PGA’s New Champion: Brandt Snedeker
Well, it was a wild and wooly weekend at the PGA TOUR Championship at East Lake in Atlanta, Georgia, and also the culmination of the 2012 U.S. PGA golf season with the awarding of the FedExCup.
In the end, it was Brandt Snedeker’s opportunity to seize the moment, and seize it he did.
Starting with Jim Furyk’s 17th hole meltdown on Saturday with a drive into the water left, the field slowly but surely began to peel away like an onion, leaving Snedeker on the victor’s podium with his amazingly consistent putting stroke and nearly as consistent driving accuracy. (By way of proof, Snedeker made 61 out of 62 putts from inside ten feet!)
The long hitters ended up being eaten away by East Lake, with players like Phil Mickelson, Bubba Watson, and even to some degree Tiger Woods, unable to match the needed pinpoint accuracy to stay on East Lake’s tight fairways and greens.
Snedeker also demonstrated an emotional maturity beyond his years, playing the last round like it was just another day on the links, and his double-bogey at six that included a watery tee shot?…well, that was just a minor setback (As he would later learn, both Tiger Woods and Rory McIlroy also found their way to agua on number six in the final round).
By the time he reached 17, Snedeker’s confidence seemed quite assured, and the chip-in from the off the green just solidified that confidence.

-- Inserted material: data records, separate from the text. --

Computed values

monoclinic Zn2Cd2TeSe3 (space group C2) by r2SCAN+rVV10 shifted to the HSE06 gap => RI at 589 nm (vibration direction 12° from a) 2.82, RI at 589 nm (along b) 2.83, n(589 nm) at 15° from c 2.84
monoclinic Ag3RbSeS (space group C2/m) by r2SCAN shifted to the HSE06 gap => RI at 589 nm (vibration direction 37° from a) 2.69, RI at 589 nm (along b) 2.79, n(589 nm) at 13° from c 2.83
tetragonal VPbF5 (space group I4/m) by r2SCAN+U shifted to the HSE06 gap => refractive index for 589 nm light polarised normal to the c axis 1.68, refractive index along the c axis at 589 nm 1.72
trigonal La2SiAt2 (space group P-3m1) by r2SCAN+rVV10 shifted to the HSE06 gap => refractive index for 589 nm light polarised normal to the c axis 2.35, refractive index along the c axis at 589 nm 2.85
monoclinic CsTi2P3O10F4 (space group P2/c) by r2SCAN shifted to the HSE06 gap => index of refraction at 589 nm approximately perpendicular to the bc-plane 1.63, RI at 589 nm (along b) 1.68, n(589 nm) at 10° from c 1.69
Na2MnGeO4 (space group Pc) by r2SCAN+U shifted to the HSE06 gap => n(589 nm) at 26° from c 1.69, RI at 589 nm (vibration direction 11° from a) 1.70, RI at 589 nm (along b) 1.71
triclinic MnHg2NaCl8 (space group P-1) by r2SCAN+U+rVV10 shifted to the HSE06 gap => refractive index for 589 nm light polarised at an angle of 42° to the b-axis 1.98, n(589 nm) at 31° from c 2.18, RI at 589 nm (vibration direction 28° from a) 2.25
hexagonal Ta7BiO19 (space group P-6c2) by r2SCAN shifted to the HSE06 gap + spin-orbit coupling => refractive index for 589 nm light polarised normal to the c axis 2.31, refractive index along the c axis at 589 nm 2.36
monoclinic Mn3Tl2F8 (space group C2/m) by r2SCAN+U shifted to the HSE06 gap => index of refraction at 589 nm approximately perpendicular to the bc-plane 1.64, n(589 nm) at 6° from c 1.64, RI at 589 nm (along b) 1.65
monoclinic plutonium tetrabromide (space group C2/m) by r2SCAN+rVV10 shifted to the HSE06 gap => RI at 589 nm (vibration direction 42° from a) 2.33, n(589 nm) at 33° from c 2.72, RI at 589 nm (along b) 2.70
hexagonal Mo2Rb3Br9 (space group P63/mmc) by r2SCAN+U+rVV10 shifted to the HSE06 gap => refractive index for 589 nm light polarised normal to the c axis 2.00, refractive index along the c axis at 589 nm 2.02
orthorhombic ZnCeSr2S5 (space group Cmc21) by r2SCAN shifted to the HSE06 gap => refractive index for 589 nm light polarised parallel to the a-axis 2.66, RI at 589 nm (along b) 2.68, refractive index along the c axis at 589 nm 2.50
monoclinic CrHBr4 (space group C2/c) by r2SCAN+U+rVV10 shifted to the HSE06 gap => RI at 589 nm (along b) 2.02, n(589 nm) at 33° from c 2.07, RI at 589 nm (vibration direction 37° from a) 2.21
C12H18Cu4I4N4 (space group P-1) by r2SCAN+rVV10 shifted to the HSE06 gap => n(589 nm) at 38° from c 1.92, RI at 589 nm (vibration direction 39° from a) 2.03, n(589 nm) at 54° from c 2.08
triclinic WNa4O2N2 (space group P-1) by r2SCAN shifted to the HSE06 gap => refractive index for 589 nm light polarised at an angle of 33° to the b-axis 1.79, n(589 nm) at 30° from c 1.90, RI at 589 nm (vibration direction 51° from a) 2.02
GdHS (space group P63/mmc) by r2SCAN shifted to the HSE06 gap => refractive index for 589 nm light polarised normal to the c axis 2.78, refractive index along the c axis at 589 nm 2.69
monoclinic C10H17Br2N3 (space group P21) by r2SCAN+rVV10 shifted to the HSE06 gap => n(589 nm) at 8° from c 1.67, RI at 589 nm (along b) 1.76, index of refraction at 589 nm approximately perpendicular to the bc-plane 1.83
monoclinic Ba4SbAsCl2 (space group P2/m) by r2SCAN+rVV10 shifted to the HSE06 gap => RI at 589 nm (along b) 2.65, n(589 nm) at 3° from c 2.77, index of refraction at 589 nm approximately perpendicular to the bc-plane 2.87
Ca2LuBiO6 (space group P21/c) by r2SCAN shifted to the HSE06 gap => refractive index at 589 nm nearly normal to the ab plane 2.06, RI at 589 nm (vibration direction 6° from a) 2.08, RI at 589 nm (along b) 2.08
K2BrF8 (space group C2/m) by r2SCAN shifted to the HSE06 gap => RI at 589 nm (along b) 1.54, RI at 589 nm (vibration direction 24° from a) 1.55, n(589 nm) at 47° from c 1.69
CaAgIrF6 (space group P-31c) by r2SCAN shifted to the HSE06 gap => refractive index for 589 nm light polarised normal to the c axis 1.65, refractive index along the c axis at 589 nm 1.61
orthorhombic SnAu2BaS4 (space group I222) by r2SCAN+rVV10 shifted to the HSE06 gap => refractive index for 589 nm light polarised parallel to the a-axis 2.86, RI at 589 nm (along b) 2.81, refractive index along the c axis at 589 nm 2.65
orthorhombic SnBaS3 (space group Cmcm) by r2SCAN+rVV10 shifted to the HSE06 gap => refractive index for 589 nm light polarised parallel to the a-axis 2.96, RI at 589 nm (along b) 2.83, refractive index along the c axis at 589 nm 2.95
monoclinic C12H14CdI2N2 (space group C2/c) by r2SCAN+rVV10 shifted to the HSE06 gap => n(589 nm) at 29° from c 1.81, RI at 589 nm (along b) 1.88, RI at 589 nm (vibration direction 55° from a) 1.99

Even a missed tee shot into the back left grandstand on the final hole didn’t shake him up — he just laughed it off, chipped on to the green, and two putted for bogey to walk away with both the TOUR Championship and the FedExCup, and a payout of over $11 million.
Is Snedeker’s victory a prelude to the U.S.’ likely opportunity to reclaim the Ryder Cup from the Europeans next week in Medinah?

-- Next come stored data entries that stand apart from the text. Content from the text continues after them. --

Calculated properties

CeRu2P2 (space group No. 139), S_P, site fraction 1/10 by r2SCAN => length of lattice vector a 4.003 Å, lattice constant c 10.42 Å, average distance from the dopant site to its 5 nearest neighbors 2.471 Å, per-atom volume change ΔV/V0 4.248 %
W3MoSe6Te2 (space group Imm2) by r²SCAN+rVV10 => length of lattice vector a 3.358 Å, length of lattice vector b 27.11 Å, lattice constant c 5.806 Å
SiGe (space group No. 51), Sb_Si, site fraction 1/16 by r2SCAN => length of lattice vector a 3.939 Å, length of lattice vector b 3.940 Å, lattice constant c 5.586 Å, average distance from the dopant site to its 4 nearest neighbors 2.607 Å, per-atom volume change ΔV/V0 1.619 %
SnI2O6F2 (space group No. 4) by r²SCAN+D3(BJ) => length of lattice vector a 5.435 Å, length of lattice vector b 9.927 Å, lattice constant c 6.179 Å; vs experiment: a = 5.436, b = 9.91, c = 6.281 Å (293 K, X-ray diffraction, on the paper's own axes)
BaMg6Ag4 (space group No. 187) by r2SCAN => length of lattice vector a 7.914 Å, lattice constant c 4.603 Å, crystal density 4.753 g cm⁻³, average nearest-neighbor distance ⟨dNN⟩ 2.875 Å, mean separation ⟨d⟩ between silver and its 8 closest neighbors 2.885 Å
stannite Ag2CdGeSe4 by r2SCAN => length of lattice vector a 5.895 Å, lattice constant c 12.18 Å
SnSb2Te4 (space group No. 166), Re_Sb, site fraction 1/8 by r²SCAN+rVV10 => length of lattice vector a 4.323 Å, lattice constant c 40.94 Å, average distance from the dopant site to its 6 nearest neighbors 2.727 Å, per-atom volume change ΔV/V0 -3.166 %
LuTaO4 (space group C2/m), S substituting for O (next to 1 Lu and 2 Ta), 1 in 24 by HSE06 => length of lattice vector a 13.67 Å, length of lattice vector b 3.938 Å, lattice constant c 7.059 Å, average distance from the dopant site to its 3 nearest neighbors 2.475 Å, per-atom volume change ΔV/V0 2.502 %
Zr3SiO8 (space group No. 121), S_O (4-fold site), site fraction 1/32 by HSE06 => length of lattice vector a 5.003 Å, lattice constant c 10.48 Å, mean nearest-neighbor distance dNN of the dopant site 2.176 Å, per-atom volume change ΔV/V0 2.701 %
Ir5Pd (space group No. 164), Pt_Pd, doped with 11.1% platinum by r2SCAN => length of lattice vector a 2.729 Å, lattice constant c 13.38 Å, average distance from the dopant site to its 12 nearest neighbors 2.749 Å, per-atom volume change ΔV/V0 0.033 %
Y2VO5 (space group C2/c), Sb substituting for V, 1 in 4 by r2SCAN => length of lattice vector a 15.15 Å, length of lattice vector b 6.796 Å, lattice constant c 10.43 Å, average distance from the dopant site to its 4 nearest neighbors 2.169 Å, per-atom volume change ΔV/V0 1.150 %
Fe4TiSi3 (space group No. 123), Sb_Si (site 3 of 3), site fraction 1/12 by r2SCAN => length of lattice vector a 3.968 Å, lattice constant c 5.585 Å, average distance from the dopant site to its 8 nearest neighbors 2.462 Å, per-atom volume change ΔV/V0 2.835 %
Cd4ZnS4Se (space group No. 44) by HSE06 => length of lattice vector a 4.120 Å, length of lattice vector b 4.121 Å, lattice constant c 29.38 Å, crystal density 4.808 g cm⁻³, average nearest-neighbor distance ⟨dNN⟩ 2.509 Å, minimum interatomic distance 2.397 Å
V6WMo (space group No. 38) by r2SCAN => length of lattice vector a 4.321 Å, length of lattice vector b 6.061 Å, lattice constant c 8.456 Å
Rb3AlF6 (space group No. 87) by PBEsol => length of lattice vector a 6.196 Å, lattice constant c 8.979 Å
Rb3BiF6 (space group R3) by r2SCAN => length of lattice vector a 6.829 Å, lattice constant c 16.31 Å
Cd2Zn5Te7 (space group R3m) by r2SCAN => length of lattice vector a 4.403 Å, lattice constant c 76.03 Å
BaYCuSe3 (space group No. 11) by PBEsol => length of lattice vector a 8.697 Å, length of lattice vector b 4.097 Å, lattice constant c 9.097 Å, crystal density 5.602 g cm⁻³, average nearest-neighbor distance ⟨dNN⟩ 2.709 Å, β angle of the conventional unit cell 105.6 degrees
Cd2Zn3Se5 (space group No. 8) by r2SCAN => length of lattice vector a 7.145 Å, length of lattice vector b 20.84 Å, lattice constant c 4.119 Å
WMo2Al (space group P42/mmc) by r2SCAN => length of lattice vector a 4.935 Å, lattice constant c 4.997 Å
Y3Ag2Al (space group No. 12) by r2SCAN => length of lattice vector a 8.853 Å, length of lattice vector b 5.122 Å, lattice constant c 6.316 Å, crystal density 5.907 g cm⁻³, average nearest-neighbor distance ⟨dNN⟩ 3.084 Å, mean separation ⟨d⟩ between aluminum and its 14 closest neighbors 3.316 Å
Ti5Si3 (space group P63/mcm), Nb substituting for Ti (15-fold site), 10% Nb by r2SCAN => length of lattice vector a 7.461 Å, lattice constant c 5.106 Å, average distance from the dopant site to its 15 nearest neighbors 3.001 Å, per-atom volume change ΔV/V0 0.217 %
Cs2TlVSe4 (space group No. 121) by r2SCAN => length of lattice vector a 8.604 Å, lattice constant c 7.785 Å
PrNi4Cd (space group No. 216), Hg_Cd, site fraction 1/4 by PBEsol => length of lattice vector a 6.959 Å, average distance from the dopant site to its 16 nearest neighbors 2.922 Å, per-atom volume change ΔV/V0 0.176 %
Be2H3BO5 (space group No. 1) by r²SCAN+D3(BJ) => length of lattice vector a 4.412 Å, length of lattice vector b 4.426 Å, lattice constant c 5.246 Å
Y8PtGe3Te4 (space group R-3m), La substituting for Y (next to 3 Ge and 3 Te), 1 in 16 by r2SCAN => length of lattice vector a 8.486 Å, lattice constant c 21.46 Å, average distance from the dopant site to its 6 nearest neighbors 3.110 Å, per-atom volume change ΔV/V0 1.185 %
WPd4 (space group R-3m) by r2SCAN => length of lattice vector a 2.771 Å, lattice constant c 33.94 Å
Au5Ag2Zn5 (space group No. 12) by r2SCAN => length of lattice vector a 11.93 Å, length of lattice vector b 3.884 Å, lattice constant c 9.312 Å
Ge4SSe3, Sb_Ge (site 1 of 3) in a sheet, site fraction 1/16 by PBEsol => length of lattice vector a 7.781 Å, length of lattice vector b 8.226 Å, thickness excluding van der Waals radii 2.713 Å, average distance from the dopant site to its 3 nearest neighbors 2.736 Å, areal strain based on area per atom 1.026 %
LaRu2P2 (space group No. 139) by PBEsol => length of lattice vector a 4.013 Å, lattice constant c 10.59 Å, crystal density 7.848 g cm⁻³, average nearest-neighbor distance ⟨dNN⟩ 2.494 Å, minimum interatomic distance 2.317 Å; vs experiment: a = 4.025, c = 10.662 Å (ThCr2Si2-type tetragonal, powder X-ray diffraction)
layered hexagonal MgMoN2, Sr_Mg, site fraction 1/8 by r2SCAN => length of lattice vector a 2.938 Å, lattice constant c 10.75 Å, average distance from the dopant site to its 6 nearest neighbors 2.343 Å, per-atom volume change ΔV/V0 4.160 %
SnGe2Si5 (space group Amm2) by r2SCAN => length of lattice vector a 3.972 Å, length of lattice vector b 7.987 Å, lattice constant c 11.29 Å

Not so fast. Rory McIlroy still continues to pace the golf world, and is backed by some other exemplary European players, including Justin Rose, who stayed close on Snedeker’s heels yesterday, and Sergio Garcia, a Ryder Cup veteran. Europe also has Ian Poulter and Graeme McDowell, both of whom seem to wallow in Ryder Cup pressure, while the American side has a number of Ryder Cup newbies (including Snedeker).
I’m not about to try and call this one in advance. I’ll just say it’s generally expected to be very close, and I’ll be watching every minute before my pro golf withdrawal and depression sets in.
As for the entirety of the 2012 PGA season, it’s likely to prove to be one that golf fans won’t soon forget.